January 28th, 2017 at 6:07 pm
Thanks for articulating this. I get a fair bit of pressure to speak at conferences and to teach. I have loads of really interesting experiences – having experimented with so many agile/lean/other approaches in so many contexts. I cannot get away from the fact that context is critical (which is why I look closely at the people). Packaging it all up into a “here is a tool that will work every time” feels profoundly dishonest. And this has been at the root of my resistance to speak at conferences. Valuing experience over opinion – not a conclusion one can easily come to when wandering around conferences.
January 28th, 2017 at 10:16 pm
Hi Christine, Thank you for your comment. Makes it worthwhile.
January 29th, 2017 at 4:39 pm
Hi Chris, I enjoyed the read and it’s definitely given me something to ponder. Does the importance of context that you mention make it challenging to know whether to value experience over opinion? It’s not always a trivial for the person with the experience to recognise key contextual differences. The other challenge I see are huge cognitive biases when reflecting on one’s own experience, what worked and what didn’t, and for what reasons. I see your point on being able to differentiate between expertience and opinion, but maybe the more important message is be aware of your own biases in both cases?
January 29th, 2017 at 5:13 pm
Hi, great point.
You never really understand the context in which an idea works but you can know when it probably won’t.
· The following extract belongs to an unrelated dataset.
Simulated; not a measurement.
{"formula": "K3Ce2HgS6", "space_group": "C2/m", "property": "magnetic ground state among collinear orders", "method": {"name": "r²SCAN+rVV10", "program": "dft", "known_error": "On compounds of Ce, Yb and the actinides in our tests, it told rightly whether a magnet has a net moment or is an antiferromagnet in 29 of 41, and gave moments to 30 of 43 that have no magnetic order. Its competing phases and elements may have used any of our builds. Put on one zero, their energies agreed within 0.13 meV per atom in nine of ten, but about one magnetic run in fifty ended in another state."}, "notes": ["The moments are spins alone, and a site's is that within a sphere whose radius is about 0.4 of its atom's shortest bond.", "The values with spin–orbit coupling rest on a further run, with no atom moved and the spins started along c. All the others leave it out.", "r²SCAN leaves the 4f electron of trivalent Ce at the Fermi level, which can make an insulator a metal. A partly filled 4f shell has several states in r²SCAN, and a calculation can end in one that is up to 0.1 eV per atom above the lowest.", "r²SCAN+rVV10 can give a metal moments that are too large, or that the real one lacks, and can choose the wrong order.", "The moment on Ce is the spin alone, without the orbital moment, which opposes the spin and is usually larger."], "caution": "Some of these results are doubtful; see the notes after them.", "structure": {"cell": {"a": 6.973, "b": 12.666, "c": 7.568, "beta": 106.57}, "sites": [["K", "2a", 0, 0, 0], ["K", "4g", 0, 0.3426, 0], ["Ce", "4h", 0, 0.1704, 0.5], ["Hg", "2d", 0, 0.5, 0.5], ["S", "4i", 0.2505, 0, 0.689], ["S", "8j", 0.2505, 0.1801, 0.2812]], "relaxed_in": "r²SCAN+rVV10", "starting_structure": "a calculated one from the Alexandria database"}, "values": {"magnetic_order": "antiferromagnetic", "kind_of_order_is_decided_in_this_method": false, "net_moment_μB_per_formula_unit": 0.0, "site_moments_μB": {"Ce": [0.56, -0.56]}, "with_spin_orbit": {"sizes_of_spin_moments_μB": {"Ce": 0.54}}, "without_it_on_the_same_k_points": {"sizes_of_spin_moments_μB": {"Ce": 0.56}}, "list_of_orders": [{"order": "the ground state's order (spins opposed in half of the Ce–Ce pairs at 4.03 Å, none at 4.32 Å and none at 7.57 Å)", "energy_meV_per_magnetic_atom": -65}, {"order": "spins opposed in half of the Ce–Ce pairs at 4.03 Å, none at 4.32 Å and all at 7.57 Å", "energy_meV_per_magnetic_atom": -65}, {"order": "spins opposed in half of the Ce–Ce pairs at 4.03 Å, all at 4.32 Å and none at 7.57 Å", "energy_meV_per_magnetic_atom": -64}, {"order": "spins opposed in half of the Ce–Ce pairs at 4.03 Å, all at 4.32 Å and all at 7.57 Å", "energy_meV_per_magnetic_atom": -64}, {"order": "spins opposed in all of the Ce–Ce pairs at 4.03 Å, none at 4.32 Å and all at 7.57 Å", "energy_meV_per_magnetic_atom": -64}, {"order": "parallel spins", "energy_meV_per_magnetic_atom": 0}]}, "ground_state": {"method": "r²SCAN+rVV10", "program": "dft", "energy_above_hull_meV_per_atom": 40}, "notes_on_the_results": {"notes": ["By their coarse meshes of k-points, the list's energies can be several meV off.", "The magnetic order is undecided, since the states that were compared may fill their orbitals differently. The values are for the one that ends lowest. Spins are opposed in half of the Ce–Ce pairs at 4.03 Å and in none at 4.32 Å. The spins form (110) layers 2.0 to 3.9 Å apart, two up and two down.", "This is the lowest state found from 13 collinear starts. The list's distances and energies, per Ce, are from rougher runs with fewer k-points, on the structure relaxed from parallel spins. With the full k-points, and relaxed only where that promised a gain, this state lies 65 meV per Ce below parallel spins. Relaxing this order promised next to no gain, so its structure is the one to which the parallel start relaxed. The list leaves out further states, from −64 up.", "In our runs on such 4f spins, the parallel order and the best opposed one mostly lie within a few meV, so a difference this large probably comes from another filling of the 4f orbitals. So the order is in doubt.", "The ground state's Fermi level lies less than 0.1 eV above a gap of about 1.0 eV, with 2 electrons between them for every 24 atoms, and less than 0.1 eV below a gap of about 0.6 eV, with 2 holes between them for every 24 atoms."]}}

Experience is really about know when an idea has failed and understanding why.
Hence the example of Capacity Planning. I’ve seen it “fail” when business leadership had not bought in. By fail I mean it did not live up to what it could be, even though it was better than what went before.
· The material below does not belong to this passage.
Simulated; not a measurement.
{"formula": "BaPt2Al", "space_group": "R-3m", "property": "optical response and colour of a metal", "method": {"name": "r²SCAN", "program": "dft", "known_error": "In our tests on 21 metals, its reflectance near 633 nm missed the measured one by 4 percentage points in the median, but by 19 to 28 in copper, TiN and AuAl₂, and in an earlier test by 38 in VN."}, "notes": ["The spectrum is that of independent particles, without local fields or spin–orbit coupling. The free electrons' damping isn't calculated, but taken as 0.1 eV. The transitions between bands are smeared by 0.1 eV, and their lifetimes, which would smooth peaks and dips, are left out.", "A reflectance is a flat surface's at normal incidence, and the colour is that of its mirror reflection in daylight. They and ε are means over polarisations. The film is free-standing and has that mean ε, and the sunlight is AM1.5G. The sphere is far smaller than the wavelength, and a value for a range is a mean over photon energy.", "The lowest plasmon is taken as the first energy at which ε₁ rises through zero with an ε₂ under 2, or under 5 if that zero is sharp. The strongest peak of energy loss can lie far higher. Over 8 eV ε₁ often grazes zero, so the plasmon can be many eV wide, and another zero could have counted. Its energy hasn't been tested against measurement."], "values": {"unscreened_plasma_energy_of_free_electrons_eV": 4.58, "least_unscreened_plasma_energy_over_polarisations_eV": 2.84, "polarisation_of_plasmon_and_onset": "across c", "lowest_plasmon_eV": 23.56, "interband_onset_eV": null, "reflectance_percent": {"450 nm": 49, "550 nm": 52, "633 nm": 56, "650 nm": 56}, "permittivity_at_633_nm": {"ε1": -4.8, "ε2": 14}, "interband_ε2": {"0.5 eV": 47, "0.75 eV": 31, "1 eV": 27, "1.25 eV": 24, "1.5 eV": 15, "2 eV": 13, "3 eV": 8.5, "5 eV": 4.0}, "plasmonic_quality_−ε1/ε2_at_633_nm": 0.33, "colour_CIELAB": {"L*": 78, "a*": 4, "b*": 4, "C*": 6}, "sunlight_absorbed_by_an_opaque_piece_percent": 42, "daylight_through_a_10_nm_film_percent": 36, "width_of_hyperbolic_range_eV": 0.0, "absorption_of_a_small_sphere_in_water_um2_per_um3": {"400 to 700 nm": 21, "700 to 1350 nm": 5.1}, "mean_interband_ε2_from_800_to_2500_nm": 27}, "structure": {"cell": {"a": 4.344, "c": 17.267}, "sites": [["Ba", "3a", 0, 0, 0], ["Pt", "6c", 0, 0, 0.2002], ["Al", "3b", 0, 0, 0.5]], "relaxed_in": "r²SCAN", "starting_structure": "a calculated one from the Alexandria database"}, "ground_state": {"method": "r²SCAN", "program": "dft", "energy_above_hull_meV_per_atom": 38, "magnetic_order": "none"}, "notes_on_the_results": {"notes": ["The free electrons' plasma energy is 4.58 eV (5.2 across c and 2.8 along c). The plasmon is given for light polarised across c, where the crystal conducts best. That polarisation's ε₁ first rises through zero at 6.33 eV, but with an ε₂ of 2.3 that is too damped to count as a plasmon. With such a loss a zero counts only if its width is under a fifth of its energy, and this one's width is 1.81 eV. The lowest zero that is sharp, or has little loss, is the plasmon at 23.56 eV.", "For light polarised across c, the ε₂ of the transitions between bands is already over 1 at 0.3 eV, the lowest energy that is looked at, so no onset is given. A clear window, in which it stays under 1 just above the plasmon, is looked for only where the plasmon lies under 5 eV.", "At 633 nm, by axis, ε is −9.3 + 15i across c and 4.3 + 12i along c. Depending on the polarisation, it reflects 64% across c and 41% along c, a contrast of 23 points.", "The absorption of a small sphere of it in water has no strong, clear peak between 0.5 and 5 eV, but rises to 103 μm² per μm³ by 5 eV. The sphere's plasmon needs ε₁ near −3.5 and a small ε₂.", "From 0.78 eV to 4.46 eV, ε₁ is negative for one polarisation and positive for another, and that is the widest of several such stretches. But to count as hyperbolic it has to be larger in size than ε₂ in both, and no such range is 0.05 eV wide. Within that stretch it comes nearest at 1.36 eV, where ε is −24 + 24i across c and 11 + 11i along c.", "The remaining notes are on the crystal's structure and ground state.", "Another structure of this formula, one from Alexandria in space group Pmmn, lies 21 meV per atom below the crystal."]}, "run_times": {"this_property": ["r²SCAN single point with independent-particle optics (4 atoms, 700 k-points, 175-point k-mesh for the optics, 67 bands, k·p interpolation between the k-points): 48 s on 4 vCPUs (Intel Xeon)."]}}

February 1st, 2017 at 10:54 pm
The comments around context are key. I agree that experience should be weighted over opinion but this supposes that the playing field is ‘level’ with respect to context. An opinion holder should be given more weight if they can be convinced to analyse their opinion in the context of the experience – not necessarily more weight than experience, but more than an unconsidered opinion. Still, as you well know – this is a TOUGH problem. I was there. I saw what experiments were fail-safe and which were fail-at-a-cost. 🙂
February 10th, 2017 at 9:57 am
Thank you for this article – you bring up an interesting topic.
One remark on your introductory example conversation: I noticed that your reply to “We’ll do Y” is “We tried and it did not work”. Do you think it would have been more palatable and easier to accept for the architect had you given some more justifications for why it didn’t work? Or did you leave out this part for brevity’s sake?
February 10th, 2017 at 10:00 am
Hi Sebastian, it was for brevities sake, I gave a full explanation of why.